For years, your phone’s camera roll has served two purposes. In addition to helping you relive special moments, it has also served as a repository for all sorts of things you find online, such as recipes, fashion inspiration, travel ideas, interesting quotes, funny tweets, product recommendations and more. Today, a new app called Pool arrives to help you finally make sense of this digital mess.
To get started with Pool, you simply give it permission to access your photos, which are moved into categories it calls “pools”. The pools created in the app are completely dependent on the products, places or things you’ve saved over time, making them specific to you.
The app is one of many reinventing bookmarks in the AI era. Startups like mymind, Fabric and Raindrop help users organize links, images or other saved content, but Pool focuses specifically on screenshots and then uses AI to help users rediscover and act on things they intended to revisit later.

Once imported, Pool is able to track the original link attached to a given screenshot. For example, if the screenshot was of a product you were considering buying, it would link to the retailer’s website. If it was a recipe you saw on Instagram, it could pull up the ingredients and instructions the creator had shared. And so on.
The idea, explained Pool co-founder Maxime Junique, came about because both he and his co-founder Piet Terheyden had faced the same problem: they would screenshot things they wanted to remember, but then could never find them again.
“It sounds pretty obvious, right now, when we say it, but it’s something we do so naturally — you don’t necessarily notice it,” Junique said. The founders, who met years ago in a co-working space, asked their friends about the problem. The friends agreed that they would often screenshot and also forget things, e.g. design ideas or other forms of inspiration.
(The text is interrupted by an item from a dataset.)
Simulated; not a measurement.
{"formula": "Sc2TaN3", "space_group": "Pnma", "property": "relaxed structure and formation energy", "method": {"name": "r²SCAN", "program": "dft", "known_error": "On compounds other than oxides and halides in our tests, it missed measured formation enthalpies by 0.06 eV per atom and volumes by 1.6% on average. Its competing phases and elements may have used any of our builds. Put on one zero, their energies agreed within 0.13 meV per atom in nine of ten, but about one magnetic run in fifty ended in another state."}, "notes": ["A learned potential took the relaxation's first steps, and DFT finished it. No distortion of lower symmetry was looked for, except any that an order of spins or orbitals brings, so the crystal may be unstable against one.", "The values with spin–orbit coupling rest on a further run, with no atom moved. All the others leave it out.", "The hull is built from a list of measured and predicted phases of these elements, in the same method. Most of those were relaxed by a learned potential and then loosely by DFT, which in a few left the potential's cell as it was.", "In our tests the cohesive energies of 22 transition metals missed by 0.4 eV per atom on average, and a compound carries its elements' errors in proportion.", "The states at the Fermi level are averaged over about 0.1 eV.", "A label such as Sc1 counts that element's sites, in the structure's order.", "The formation energy is relative to hcp Sc (ferromagnetic in r²SCAN, unlike the real metal; the moments lower that metal by about 40 meV per Sc atom), bcc Ta and N₂ molecules.", "Our list of phases has no other structure of this formula, so none was compared."], "values": {"formation_energy_eV_per_atom": -1.891, "energy_above_hull_meV_per_atom": 85, "cohesive_energy_eV_per_atom": 6.95, "band_gap_eV": 0.0, "states_at_fermi_level_per_eV_per_atom": 0.25, "unenhanced_sommerfeld_coefficient_mJ_per_K2_per_mol_of_atoms": 0.58, "density_g_per_cm3": 7.95, "volume_Å3_per_atom": 10.9, "magnetic_order": "none", "formation_energy_with_spin_orbit_eV_per_atom": -1.887, "band_gap_with_spin_orbit_eV": 0.0, "states_at_fermi_level_with_spin_orbit_per_eV_per_atom": 0.25, "dimensions_of_bonding": 3, "is_polar": false, "nearest_neighbours_Å": {"Ta–N": 2.19, "Sc–N": 2.21}, "neighbours": {"Sc1": "6 N (3 at 2.22, 2 at 2.23 and 1 at 2.24 Å), 5 Ta (2 at 3.11, 2 at 3.12 and 1 at 3.20 Å) and 7 Sc at 3.11 to 3.15 Å [ScN₆ octahedron]", "Sc2": "6 N (1 at 2.21, 4 at 2.22 and 1 at 2.23 Å), 5 Ta at 3.10 to 3.15 Å and 7 Sc at 3.11 to 3.15 Å [ScN₆ octahedron]", "Ta": "6 N (3 at 2.19 and 3 at 2.22 Å), 10 Sc at 3.10 to 3.20 Å and 2 Ta at 3.18 Å [TaN₆ octahedron]", "N1": "1 Ta at 2.19 Å and 5 Sc (2 at 2.22, 2 at 2.23 and 1 at 2.24 Å)", "N2": "2 Ta at 2.19 Å and 4 Sc (1 at 2.21 and 3 at 2.22 Å)", "N3": "3 Sc (2 at 2.22 and 1 at 2.23 Å) and 3 Ta at 2.22 Å"}, "lowest_mixture_of_other_formulas": [{"formula": "ScTaN2", "space_group": "P6_3/mmc", "share_of_atoms": 0.583, "formation_energy_eV_per_atom": -1.867, "structure_is_from": "the Materials Project"}, {"formula": "Sc9TaN10", "space_group": "P-1", "share_of_atoms": 0.417, "formation_energy_eV_per_atom": -2.13, "structure_is_from": "our own calculations"}], "energy_above_that_mixture_meV_per_atom": 85}, "structure": {"cell": {"a": 6.268, "b": 4.432, "c": 9.415}, "sites": [["Sc", "4c", 0.1226, 0.25, 0.2473], ["Sc", "4c", 0.1259, 0.25, 0.917], ["Ta", "4c", 0.1257, 0.25, 0.5874], ["N", "4c", 0.3673, 0.25, 0.4199], ["N", "4c", 0.3748, 0.25, 0.75], ["N", "4c", 0.3789, 0.25, 0.0822]], "relaxed_in": "r²SCAN", "before_relaxation": {"source": "a calculated one from the Alexandria database", "space_group": "Pnma", "cell": {"a": 6.304, "b": 4.443, "c": 9.476}, "sites": [["Sc", "4c", 0.1221, 0.25, 0.2476], ["Sc", "4c", 0.126, 0.25, 0.9172], ["Ta", "4c", 0.1266, 0.25, 0.5881], ["N", "4c", 0.3671, 0.25, 0.4199], ["N", "4c", 0.3748, 0.25, 0.7495], ["N", "4c", 0.3788, 0.25, 0.0822]]}}, "notes_on_the_results": {"notes": ["Through its 6 N, Sc1 shares edges with 7 Sc and 5 Ta, and corners with 4 Sc (Sc–N–Sc 177 to 178°) and 2 Ta. Through its 6 N, Sc2 shares edges with 7 Sc and 5 Ta, and corners with 6 Sc (Sc–N–Sc 177 to 180°). Through its 6 N, Ta shares edges with 10 Sc and 2 Ta, and corners with 2 Sc and 4 Ta (Ta–N–Ta 177 to 180°).", "No lower state came from starting with parallel or opposed spins."]}, "run_times": {"relaxation_and_ground_state": ["The learned potential PET-MAD, first guess at the structure, which DFT may not use (24 atoms): 10 s on 4 vCPUs (AMD EPYC).", "r²SCAN single point, 7 runs (24 atoms): from 13 s (36 k-points, spin-polarised) to 2.2 min (120 k-points, spin-polarised, light settings) on 4 vCPUs, summing to 5.3 min.", "r²SCAN single point, 6 runs: from 9 s (24 atoms, 120 k-points, spin-polarised, light settings) to 41 s (48 atoms, 72 k-points, spin-polarised, light settings) on 16 vCPUs (AMD EPYC), summing to 2.2 min.", "r²SCAN single point (48 atoms, 64 k-points, spin-polarised, light settings): 4 s on one H100 GPU.", "r²SCAN relaxation (24 atoms, 140 k-points, 5 steps): 4 s on one H100 GPU.", "r²SCAN relaxation (24 atoms, 336 k-points, 4 steps): 1.8 min on 4 vCPUs (Intel Xeon Platinum 8488C).", "r²SCAN single point with band energies (24 atoms, 180 k-points, bands at 174 k-points): 3 s on one H100 GPU.", "r²SCAN single point with density of states (24 atoms, 105 k-points, 840-point k-mesh for the density of states): 22 s on 16 vCPUs (Intel Xeon).", "r²SCAN+SOC single point with density of states (24 atoms, 105 k-points, 840-point k-mesh for the density of states): 80 s on 16 vCPUs (AMD EPYC).", "Together these used 92 vCPU-minutes and 10 s of an H100."]}}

The app was actually the first product to emerge from Spinoff Studio, the founders’ product and design studio, about three years ago. The first version was built in Lisbon over the course of a few weeks, while the founders lived out of a van, putting out the landing page, website and initial construction. But they quickly realized they needed to build some products that made money first, so they switched to B2B SaaS and shelved Pool.
The studio went on to build other products, including CRM software Waitless, which was acquired last year.
What brought Pool back to life was the maturation of AI. Suddenly, its core idea of making sense of personal, largely unstructured data sets seemed feasible.
“We thought it seemed like a perfect time to go after this idea,” Junique told TechCrunch. “And it also seemed to us like it’s a super untapped, unexplored data set for AI. Everyone’s going after emails, bank transactions, chat logs—all these productivity-first data sets. Who’s going after this really, deeply emotional data set that we all have?”

Pool’s app also treats your screenshots as memories, meaning some of them are more relevant in the moment, while others disappear over time.
For example, if you screenshot the barcode of an event ticket, it may disappear later after the event has taken place. Meanwhile, if you screenshot a flyer on Instagram about an upcoming event, Pool’s AI agents can help you find where to buy the tickets and link to the ticketing website.
To find things in Pool, you can search or ask its built-in AI assistant for help.

Next, the founders plan to take this concept into another, separate app that will act as a kind of personal assistant. Pool’s mascot — the little rubber duck you tap and drag across the screen to enter Pool at launch — will be part of the brand for this agent AI app they’re planning.
The founders were in Lisbon when we chatted – no longer in a van! — but went to San Francisco in late May to meet with investors. The startup previously raised a pre-seed round of just over $2 million from General Catalyst, Kima Ventures, Paris-based Source Ventures and other angels including Winston Du, Julian Blessin and Thomas Ricouard.
Pool is available now as a free download on iOS.